On 12 March, the community will move out of their estate near Bath, Somerset, where they have lived for more than 200 years, leaving behind their Grade I listed abbey church, other historic buildings, and valuable collections including a world-renowned library.
A newly-published report says their departure has the potential to create “the biggest heritage issue facing the Catholic Church in England and Wales since the closure of the seminary at Ushaw.”
Downside Abbey and School: A Statement of Significance, by the Architectural History Practice Ltd (AHP), was commissioned by the monks and has just been placed on the website of the Southern Historic Churches Committee. It states that the only acceptable option for preserving the abbey church intact is to pass it “to a trust or similar”.
The chair of the Bishops’ Conference’s patrimony committee, Archbishop George Stack, recommends a separate trust to care for the church and its treasures like the one set up for Horace Walpole’s famous villa, Strawberry Hill at St Mary’s University, Twickenham. When he was chair of the Board of Governors at St Mary’s, Archbishop Stack brokered the arrangement whereby the Catholic Education Service let the villa on a 120-year lease to the Strawberry Hill Trust.
Archbishop Stack said: Since its foundation in 2002 the trust has secured over £10m for the restoration of the house and garden both of which are now open to the public. A solution such as this might work well at Downside. It should complement the work of the school and ensure a sound future for the outstanding abbey buildings and the magnificent collections housed within them.”

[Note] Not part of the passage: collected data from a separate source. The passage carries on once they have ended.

Simulation summary

Cu3Au-type PtNi3, fixed PtCu3 cell by DFT-PBEsol => average nearest-neighbor distance 2.593 Å, average of the 12 shortest interatomic distances from the Ni site 2.593 Å
hexagonal Hf5Ge3 [P63/mcm] by DFT-PBEsol => enthalpy of formation -0.75 eV/atom
orthorhombic Sr2OCl2 [Cmmm], fixed Ba2OCl2 cell by DFT (LDA) (remark: doubtful) => orientationally averaged effective hole mass (harmonic average) 2.203 m0
monoclinic LiGeTaO5 [C2/c], -1.2% axial strain in the [010] direction by PET-OMat-S (machine-learned potential) => volume 12.8 A^3/atom; vs experimental value: unstrained LiGeTaO5 (C2/c): volume = 12.53 Å³/atom (293 K, diffraction)
hexagonal TaNb2CN2 [P-6m2], +4.5% biaxial strain parallel to (0001), zero out-of-plane strain by DFT-PBEsol => electronic density of states near the Fermi level (within about 0.2 eV) 0.457 states/eV per atom, strain-induced change in total energy 96.91 meV atom⁻¹, mean in-plane stress σ∥ (positive = tensile) 29.08 GPa
monoclinic NiSnBi2O8 [C2/m] by PET-OMat-S (machine-learned potential) => volume 13.6 A^3/atom
tetragonal Zn2SSe [P-4m2], (110) biaxial strain, ε = +0.8% by GW (G0W0@PBEsol) => computed Eg 2.32 eV
MoN [P63/mmc], +2% biaxial strain in the (0001) plane, other dimensions held by DFT (LDA) => computed Eg 0.00 eV; vs experimental value: unstrained MoN (hexagonal, ordered, P63mc): band gap = 0 eV (a metal, no gap)
monoclinic Ge2SSe [P21/m], +0.75% axial strain in the [010] direction by GLLB-SC => orientationally averaged effective hole mass (harmonic average) 0.518 m0
tetragonal Li3PS4 [I-42m], at p = 5 GPa by DFT-r2SCAN => orientationally averaged effective hole mass (harmonic average) 1.159 m0
trigonal VTaNbC3 [P3m1] by SevenNet-l3i5 (machine-learned potential) => volume 10.7 A^3/atom
tetragonal SrCaTi2O6 [P4mm] by PW91 (remark: doubtful: it includes the strain energy of another functional's geometry) => enthalpy of formation -3.15 eV/atom
cubic BaI2 [Fm-3m] by TPSS => computed smallest valence-to-conduction band gap at the same k-point 3.864 eV
monoclinic In5AlN6 [Cm], at p = 7.5 GPa by GFN1-xTB (tight binding) => volume 15.2 A^3/atom
CuInSi [I4mm] by r²SCAN+rVV10 (remark: doubtful) => electronic density of states near the Fermi level (within about 0.2 eV) 0.413 states/eV per atom, average Fermi velocity 10.63 10⁵ m/s
hexagonal Na2LiSbO4 [P-6m2], (0001) biaxial strain, ε = -0.5% by DFT-PBE => strain-induced change in total energy 0.383 meV atom⁻¹, mean in-plane stress σ∥ (positive = tensile) -0.869 GPa
hexagonal Ge2Sb2Te5 [P-3m1], at p = 3 GPa by PBE0 (remark: doubtful: the run may have ended in a false, metastable or unconverged electronic or spin state) => computed Eg 0.52 eV; vs experimental value: Ge2Sb2Te5 (hexagonal, P-3m1) at ambient pressure: optical gap = 0.5 eV
tetragonal Nb3RuCN2 [I4mm], at p = 6 GPa by DFT-PBE => a-axis length 4.367 Å, lattice constant c 8.525 Å, density 8.577 g cm⁻³, average nearest-neighbor distance 2.138 Å
cubic RhCoAl2 [Fm-3m] by DFT (LDA) => electronic density of states near the Fermi level (within about 0.2 eV) 0.380 states/eV per atom, average Fermi velocity 3.921 10⁵ m/s
monoclinic BiMnO3 [C2/m] by DFT-HSE06 => net magnetic moment μ 0.00 μ_B/atom; vs experimental value: BiMnO3 (perovskite): saturation moment per atom = 0.72 μB
tetragonal ZrSiS [P4/nmm] by MACE-MPA-0 (machine-learned potential) => VRH shear modulus G 110.0 GPa, E_Hill 263.1 GPa, elastic stiffness c11 287.0 GPa, elastic stiffness c12 112.7 GPa, elastic stiffness c13 63.84 GPa, elastic stiffness c33 254.2 GPa
Cu6AuSn [P4/mmm] by SevenNet-l3i5 (machine-learned potential) => enthalpy of formation 0.01 eV/atom
CrNbTe4, sheet by DFT-HSE06 => maximum site-projected spin moment 3.256 μB
orthorhombic TmFe4Zn8 [Fmm2] by DFT-PBE => a-axis length 5.049 Å, lattice parameter b 12.26 Å, lattice constant c 12.32 Å
orthorhombic GeSiO4 [Cmmm], at p = 6 GPa by SCAN => CBM effective mass 0.35 m0
monoclinic NiPS3 [C2/m], -1% axial strain in the [100] direction by PBE+D3(BJ) => volume 17.5 A^3/atom
hexagonal La2TaNbN4 [P-6m2] by DFT-PBEsol (remark: doubtful: it includes the strain energy of another functional's geometry) => enthalpy of formation -1.35 eV/atom
rock-salt CaS [Fm-3m] by PBE+D3 (remark: without LO-TO splitting) => ω_max(Γ) 225 cm^-1; vs experimental value: highest zone-centre phonon = 229 cm⁻¹ (single crystal, infrared reflection)
Au3Cu5Sn8 [Pm] by r²SCAN+SOC => electronic density of states near the Fermi level (within about 0.4 eV) 0.307 states/eV per atom
tetragonal BaSr2Ru3O9 [P4/mmm], -3% [100] uniaxial strain, lateral dimensions fixed by DFT-PBE => electronic density of states near the Fermi level (within about 0.4 eV) 0.563 states/eV per atom, spin polarization near the Fermi level -2.58 %, maximum site-projected spin moment 1.336 μB
tetragonal NaO [P42/mmc] by MACE-MPA-0 (machine-learned potential) (remark: without LO-TO splitting) => ω_max(Γ) 334 cm^-1; vs experimental value: NaO (P-62m): highest zone-centre phonon = 793 cm⁻¹ (powder, Raman spectroscopy)
B4Sb3P [P-43m] by DFT-PBEsol => volume 16.1 A^3/atom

DFT results

Compound & Symmetry & System & Theory & Remark & Result \\
\hline
dehydrated a-SiO2 surface carrying free OH groups (1.4 per nm²) alongside strained, exposed Si atoms & - & N atom (bonded to 2 H and C, and to Si of the surface) of intact adsorbed aniline, at a coverage of 0.69/nm² & r2SCAN ΔSCF on r2SCAN+rVV10 geometries & not checked against measurements; one small patch, and a learned potential made the glass; the surface is metastable, as it has a lower form & ΔEB(N 1s) relative to N bound to 2 H and C in aniline vapor 2.34 eV; initial-state part of the N 1s shift (relative to N bonded to 2 H and C in gaseous aniline) 3.15 eV; final-state (screening) part of the N 1s shift (relative to N bonded to 2 H and C in gaseous aniline) -0.81 eV \\
monoclinic HfO2(010) between TiN(001) electrodes with 3.7 more O per nm² & - & N atom (bonded to 5 Ti at 2.08 to 2.19 Å; 2.9 Å from the defect's centre; in the electrode's outer plane) at F on N's site (in the electrode's outer plane) in a stack & LAK ΔSCF on r2SCAN geometries & atoms' shifts narrowly missed their lab check; one small model of the interface & change in the same atom's N 1s binding energy on introducing the defect -0.17 eV \\
bare Rh(111) & - & N atom (in C8H24N4Ta; bonded to 2 C and Ta, and to Rh of the surface; one of 2 alike) of reacted Ta(NMe2)5 (split into C8H24N4Ta (on Rh) and C2H6N (on Rh)), coverage 1.01 per nm² & r2SCAN ΔSCF on r2SCAN+rVV10 geometries & not checked against measurements; other products may be lower & N 1s XPS chemical shift vs. the mean for inequivalent N atoms bonded to 2 C and Ta in gas-phase Ta[N(CH3)2]5 (adsorbate-free surface work function added) 0.67 eV; initial-state part of the N 1s shift (relative to N bonded to 2 C and Ta in gaseous Ta(NMe2)5, the mean over its unlike such atoms, after adding the adsorbate-free surface's work function) 2.99 eV; final-state (screening) part of the N 1s shift (relative to N bonded to 2 C and Ta in gaseous Ta(NMe2)5, the mean over its unlike such atoms, after adding the adsorbate-free surface's work function) -2.32 eV \\
amorphous HfO2 bearing 6.7 OH groups per square nanometer & - & N atom (in C8H25N4Sn; bonded to 2 C and Sn, and to Hf of the surface) of reacted Sn(NMe2)4 (turned into C8H25N4Sn (with H from the slab, on Hf and O)), at a coverage of 0.84/nm² & HSE06 ΔSCF on r2SCAN+rVV10 geometries & not checked against measurements; one small patch, and a learned potential made the glass; other products may be lower & XPS chemical shift of N 1s relative to nitrogen bonded to 2 C and Sn in gaseous tetrakis(dimethylamino)tin -0.63 eV \\
beta-Si3N4 & - & Si vacancy next to a P-on-Si substitution, charge -3, atom: N with 2 Si at 1.61 to 1.62 Å, 1.9 Å from the defect & r2SCAN ΔSCF & such values missed their lab check & nitrogen 1s core-electron binding energy minus its value at the same site in the defect-free lattice -4.01 eV; N 1s binding energy minus its site-averaged value in the defect-free lattice -3.91 eV; initial-state N 1s binding-energy shift with respect to the corresponding site in the pristine crystal -3.87 eV; final-state term of the N 1s CLS (referenced to the equivalent site in the defect-free bulk) -0.14 eV \\
monoclinic ZnGaInO4 & P2/m & Sn-on-Ga substitution next to a N-on-O substitution, Ga and Zn ordered in rows, charge 0, on the O site with 2 Ga at 1.88 to 2.15 Å and 2 Zn at 1.97 Å, atom: N with 1 Ga at 1.88 Å, 2 Zn at 1.95 to 1.96 Å and 1 Sn at 2.06 Å, part of the defect & HSE06 ΔSCF on r2SCAN geometries & such values missed their lab check & N 1s XPS chemical shift vs. N on the O site (q = -1) 0.80 eV \\
bare NiAl (110) substrate & - & N atom (bonded to 2 C and Al) of intact adsorbed Al(NMe2)3, at a coverage of 1.08/nm² & RPBE ΔSCF on r2SCAN+rVV10 geometries & not checked against measurements; the hole is probably overscreened in this small cell & core-level N 1s binding-energy shift (relative to N bonded to 2 C and Al in gaseous Al(NMe2)3, after adding the adsorbate-free surface's work function) -1.16 eV \\
GaN with Si3N4 films on its polar faces & - & N atom (bonded to 2 Si at 1.75 to 1.78 Å and 1 Ga at 1.98 Å; 2.7 Å from the defect's centre; 1.3 Å into the amorphous Si3N4 from the interface at the Ga face (0001) of GaN) at an N vacancy (charge -1; 1.5 Å into the amorphous Si3N4 from the interface at the Ga face (0001) of GaN) in a stack & HSE06 ΔSCF & atoms' shifts narrowly missed their lab check; one small model of the interface; a bond of the stack has broken; includes this model's interface dipole & N 1s CLS vs. the mean BE in the defect-free GaN interior -0.75 eV \\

The (11-20) surface of rhombohedral Sr2AuN (strontium gold nitride) (R-3m) (3.8 Å film) was studied in HISS, where its E_vac − E_VBM equals 3.27 eV.

Si at the Ga position (Si_Ga) in tetragonal CuGa4AlTe8 (copper gallium aluminum telluride) (P-42m) (1 in 8) was studied in TM (remark: doubtful), where its net spin magnetic moment per cell equals 0.393 μ_B and its largest local magnetic moment (spin contribution) equals 0.044 μ_B.

Within DFT (PBEsol), Bi at the Se position (Bi_Se) in a sheet of Th2S2SeH2 (1 in 4) is found to have a net spin magnetic moment per cell of 1 μ_B and a largest local magnetic moment (spin contribution) of 0.284 μ_B.

A neutral B interstitial in Ir7In (Fm-3m) (32-atom cell) was studied in LAK, where its density of states within about 0.4 eV of the Fermi energy equals 0.706 states/eV per atom.

Within HISS, a tetragonal intermetallic Hf3RuPd2(110) slab (P4/mmm) (9.0 Å film) is found to have a calculated E_g of 0.00 eV.

A neutral Y antisite on the Sn site (Y_Sn) in cubic intermetallic YAl4Sn (F-43m) (48-atom cell, from the pure elements) was studied in HSE06 hybrid DFT (remark: doubtful: it includes the strain energy of another functional's geometry), where its E_form equals -2.55 eV.

The (100) surface of monoclinic InGa5N6 (indium gallium nitride) (C2) (4.9 Å film) was studied in HSE06 hybrid DFT, where its average nearest-neighbour interatomic distance equals 1.882 Å, its slab thickness between the outermost nuclei equals 3.501 Å and its minimum nearest-neighbour distance equals 1.839 Å.

triclinic ordered Al0.625In0.25Ga0.125Sb0.5As0.5 (P1) was studied in HSE06 hybrid DFT, where its ΔH_mix relative to Al5Ga3Sb4As4 (Cm) and Al5In3Sb4As4 (Cm) equals 3.352 meV/atom.

Within HSE12, an orthorhombic HgGeSe(110) slab (Pmn2_1) (9.9 Å film) is found to have an EA of 4.13 eV.

Within DFT (PBEsol), orthorhombic intermetallic CoRu2PtNi3 (Imm2) is found to have a ΔH_f of 0.09 eV atom⁻¹.

Within DFT (PBEsol), a neutral Ni vacancy (V_Ni) in cubic intermetallic ScNi4Zn (F-43m) (24-atom cell) is found to have a density of states within about 0.4 eV of the Fermi energy of 0.840 states/eV per atom.

Zn at the Al position (Zn_Al) in orthorhombic intermetallic CoNi3Al4 (Cmmm) (4.17% Zn) was studied in HSE06 hybrid DFT (remark: doubtful), where its net spin magnetic moment per cell equals 11.79 μ_B.

Within SevenNet-l3i5 (machine-learned potential), orthorhombic K2Au2ZrTe4 (potassium gold zirconium telluride) (C222) is found to have a maximum zone-centre phonon frequency ω_max of the modelled cell of 206.8 cm-1.

Within SevenNet-0 (machine-learned potential), tetragonal EuIn2Ir4Ge4 (europium indium iridium germanide) (I-42m) is found to have a volume per atom of 19.7 Å3/atom.

The (100) surface of tetragonal MgLaRhSi2 (magnesium lanthanum rhodium silicide) (I-4m2) (4.1 Å film) was studied in HSE06 hybrid DFT, where its density of states within about 0.2 eV of the Fermi energy equals 0.546 states/eV per atom.

Within HSE06 hybrid DFT, stibnite (antimony sulfide) is found to have a calculated largest energy gap near the Fermi level of 1.828 eV and a calculated HOMO-LUMO energy gap ΔE_HL of 1.828 eV. As measured, it has a band gap of 1.7 eV (antimonite).

Within HSEsol, the (010) surface of monoclinic BaCuBiSe3 (barium copper bismuth selenide) (P2_1/m) (4.2 Å film) is found to have an E_vac − E_VBM of 4.91 eV.

Within r²SCAN+D4, monoclinic Ba2Ca7Se3Te6 (Cm) (remark: doubtful: it includes the strain energy of another functional's geometry) is found to have a ΔH_f of -2.04 eV atom⁻¹.

Within DFT-LDA, Nb2WMo (F-43m) is found to have a density of states within about 0.2 eV of the Fermi energy of 0.621 states/eV per atom and a mean Fermi speed of 7.796 10⁵ m/s.

A (0001) film of intermetallic CoNi3Cu2 (about 12 Å thick) was studied in DFT (PBEsol), where its workfunction equals 5.32 eV.

Within HSE06 hybrid DFT, the (100) surface of NiTa2O6 (P42/mnm) (9.5 Å film) is found to have a largest local magnetic moment (spin contribution) of 1.748 μ_B.

The (110) surface of Ca3SiO4Br2 (P-1) (8.8 Å film) was studied in PBEsol+D3 (remark: doubtful: it includes the strain energy of another functional's geometry), where its surface energy per unit area equals 0.91 J m⁻².

Within HSE12, a neutral In-on-Rh antisite in Zr2Rh2In (P4/mbm) (30-atom cell) is found to have a density of states within about 0.4 eV of the Fermi energy of 0.422 states/eV per atom.

A neutral Ti vacancy (Vac_Ti) (12-fold site) in rhombohedral intermetallic Ti5V8 (R-3m) (52-atom cell) was studied in HSE06 hybrid DFT, where its density of states within about 0.4 eV of the Fermi energy equals 1.195 states/eV per atom.

tetragonal intermetallic Rh3Ni4 (I4/mmm) was studied in r2SCAN meta-GGA, where its unit cell dimension a equals 2.614 Å, its c equals 24.94 Å, its mass density equals 10.59 g/cm^3, its average nearest-neighbour interatomic distance equals 2.519 Å and its minimum nearest-neighbour distance equals 2.475 Å.

trigonal SrRhO6At (P312) was studied in PET-MAD-S 1.6 (machine-learned potential), where its bulk modulus K equals 92 GPa.

A neutral Zn vacancy (V_Zn) in orthorhombic BaCaZnTe3 (barium calcium zinc telluride) (Cmcm) (36-atom cell) was studied in DFT (PBEsol) (remark: doubtful: the moment doesn't fit the electron count, so bands are partly filled on this k-mesh), where its net spin magnetic moment per cell equals 0.704 μ_B and its largest local magnetic moment (spin contribution) equals 0.118 μ_B.

Within r²SCAN+D3(BJ)-ATM, the (010) surface of orthorhombic TaVWSi6 (tantalum vanadium tungsten silicide) (Fmm2) (11.9 Å film) is found to have a density of states within about 0.2 eV of the Fermi energy of 0.476 states/eV per atom.

Within HISS, tetragonal ordered SrZn2In0.5Al1.5 (P-4m2) is found to have a density of states within about 0.4 eV of the Fermi energy of 0.312 states/eV per atom.

Within vdW-DF3-opt2, a tetragonal intermetallic TiRhCu(110) slab (I4mm) (6.7 Å film) is found to have a density of states within about 0.2 eV of the Fermi energy of 0.851 states/eV per atom.

Ag at the Pb position (Ag_Pb) (site 1 of 2) in monoclinic Pb3S2Te (C2/c) (1 in 18) was studied in r²SCAN+rVV10 (remark: doubtful), where its energy of substitution equals 1.23 eV.

rhombohedral intermetallic Y2Hf2Ir3 (R-3m) was studied in DFT (PBEsol), where its lowest Γ-point phonon frequency excluding acoustic modes (imaginary reported as negative) equals 82.85 cm-1.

Sophie Andreae, vice chair of the patrimony committee, highlights the work of a second trust that has relieved a school of the burden of caring for a major Grade I listed building. The Stowe House Preservation Trust owns and maintains the historic mansion in Buckinghamshire which is used by the public school. The trust has spent more than £25 million since it was founded in 1997 and opens the house to the public. The magnificent historic park is cared for by the National Trust.
Andreae is concerned that the monks have given no information about how they plan to secure the future of their buildings and treasures in the longer term. She is a member of a working group established by the Abbot of Downside in 2020 with the support of the Abbot President of the Benedictine Congregation, Christopher Jamison, to advise them but points out that this has not met for nearly a year.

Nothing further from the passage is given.